A lot of people hate Xcel, and see them as an obstacle on the path to a clean energy future. This is especially true in Boulder, after their nasty 2B/2C campaign last fall. I think mostly they’re responding in a rational way to a set of bad incentives we’ve given them, and acting to protect and create shareholder value, which they are legally obliged to do as a publicly traded company. Coal companies are irredeemable. Their core business is xenoforming the homeworld. They must be bankrupted, and quickly. Utility companies in general should come on board with the right incentives, if they don’t have too much sunk capital dedicated to burning coal. Even then, we have the option of letting them write off those sunk costs, since we are partly to blame for the messed up incentive structure that led to those investments.

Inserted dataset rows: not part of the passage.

Crystal & Symmetry & Method & Real part of the complex refractive index at 589 nm \\
\hline
monoclinic lithium calcium sulfide (Li₂CaS₃) & C2/m & ML-r2SCAN shifted to the HSE06 gap & 2.32 \\
orthorhombic mercury zinc selenide (Hg₂ZnSe₃) & Imm2 & ML-r2SCAN+rVV10 shifted to the HSE06 gap & 3.09 \\
orthorhombic U₂TeS₃Br₄ & P2₁2₁2₁ & ML-r2SCAN+rVV10 shifted to the HSE06 gap & 2.58 \\
cubic strontium bismuth scandium oxide (Sr₂BiScO₆) & Fm3̄m & ML-r2SCAN shifted to the HSE06 gap & 2.05 \\
triclinic C₈H₇N₃O₃S & P1̄ & ML-r2SCAN+rVV10 shifted to the HSE06 gap & 1.89 \\
K2NaScO3 & Cmme & ML-r2SCAN+U shifted to the HSE06 gap & 1.72 \\
tetragonal potassium indium uranium chloride (K₂InUCl₆) & I4/m & ML-r2SCAN+U+rVV10 shifted to the HSE06 gap & 1.81 \\
triclinic Cu₂Mn(PO₄)₂ & P1̄ & ML-r2SCAN+U shifted to the HSE06 gap & 1.94 \\
tetragonal AgBSiSe₄ & I4̄ & ML-r2SCAN+rVV10 shifted to the HSE06 gap & 2.79 \\
triclinic C₈H₁₄O₂N₂ & P1̄ & ML-r2SCAN+rVV10 shifted to the HSE06 gap & 1.62 \\
Ag2Mn3Br8 & C2/m & ML-r2SCAN+rVV10 shifted to the HSE06 gap & 2.03 \\
CaAuF5 & C2/c & ML-r2SCAN+U shifted to the HSE06 gap & 1.56 \\
RbYbF4 & I41/a & ML-r2SCAN shifted to the HSE06 gap & 1.42 \\
triclinic Na₃Mo₂O₈(PO₃) & P1̄ & ML-r2SCAN+U shifted to the HSE06 gap & 1.89 \\
CeNbMoO6 & P42nm & ML-r2SCAN+U shifted to the HSE06 gap & 2.47 \\
orthorhombic In₄As₂Se₃ & Cmm2 & ML-r2SCAN+rVV10 shifted to the HSE06 gap & 3.21 \\
orthorhombic strontium calcium nickel fluoride (SrCaNi₂F₈) & Cmmm & ML-r2SCAN+U shifted to the HSE06 gap & 1.49 \\
K8TiMo6O24 & C2/m & ML-r2SCAN shifted to the HSE06 gap & 1.87 \\
cubic thallium bismuth neptunium oxide (Tl₂BiNpO₆) & Fm3̄m & ML-r2SCAN+U shifted to the HSE06 gap & 2.85 \\
rhombohedral mercury nickel platinum oxide (HgNiPt₃O₈) & R3̄m & ML-r2SCAN+U shifted to the HSE06 gap & 2.57 \\
monoclinic thallium technetium chloride (Tl₂TcCl₈) & C2/m & ML-r2SCAN+rVV10 shifted to the HSE06 gap & 2.34 \\
rhombohedral strontium calcium bismuth nitride (Sr₂₁Ca₃Bi₈N₂₄) & R3 & ML-r2SCAN shifted to the HSE06 gap & 3.02 \\
Sr2BiMnO6 & P21/c & ML-r2SCAN shifted to the HSE06 gap & 2.99 \\
Na3EuP2 & P-3m1 & ML-r2SCAN shifted to the HSE06 gap & 2.82 \\
tetragonal TlAgBiPb₂F₁₃ & P4₂nm & ML-r2SCAN shifted to the HSE06 gap & 1.77 \\
triclinic Li₃La₃TiGa₂AuO₁₀ & P1̄ & ML-r2SCAN shifted to the HSE06 gap & 2.38 \\
monoclinic Sn₂Ge₇C₇N₂₀ & Pc & ML-r2SCAN shifted to the HSE06 gap & 2.13 \\
monoclinic silver calcium cobalt fluoride (AgCaCoF₆) & C2/c & ML-r2SCAN+U shifted to the HSE06 gap & 2.00 \\
orthorhombic Pb₆YO₇Br & Cmcm & ML-r2SCAN+rVV10 shifted to the HSE06 gap & 2.42 \\
rhombohedral indium molybdenum oxide (In₆MoO₁₂) & R3̄ & ML-r2SCAN shifted to the HSE06 gap & 2.32 \\
tetragonal sodium strontium bismuth antimonide (Na₂Sr₂BiSb) & P4mm & ML-r2SCAN shifted to the HSE06 gap with spin–orbit coupling & 3.80 \\
triclinic Mg₂Ti₃Cr₃PdF₂₄ & P1 & ML-r2SCAN+U shifted to the HSE06 gap & 1.61 \\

Unless you’re willing to break away from them entirely, as Boulder is considering, just telling the utilities you don’t like what they’re doing isn’t enough. Just telling them what you’d rather they did isn’t enough either, even if you do it through a legally binding regulatory process like a renewable portfolio standard, or competitive bidding rules. Corporations can only become allies in this effort if we give them a profitable way to do what we want. If we tell them what to do without making it profitable, they will fight for loopholes and exemptions. They will lobby, campaign, and sometimes cheat outright. All markets are designed, and they can be designed well. We need to design our energy markets for the outcomes we want: reliability, cost-effectiveness… and the continued habitability of the Earth.
Some further reading, if you’re interested in this esoterica…
- Practicing Risk-Aware Electricity Regulation, by Ron Binz, former chair of the Colorado PUC (2012). Mainly deals with the issue of monetizing future fuel price risks in current cost assessments, and comparing the risk/cost profiles of various generation alternatives. Also discusses the biases which are currently baked in to the regulatory process, and the danger of allowing those biases to persist into the 21st century, as we embark on a $2 trillion utility CapEx build cycle.
- Discounting Future Fuel Costs at a Social Discount Rate, California Energy Commission Staff Paper (2008). The CEC staff explore the use of a social discount rate (3% real) to account for risk in future natural gas prices. They don’t appear to be discussing the different spending vs. time profiles that CapEx and fuel/O&M have… i.e. the fact that you don’t pay for fuel until you actually use it, whereas the CapEx is up front, and needs to be financed. Why is this?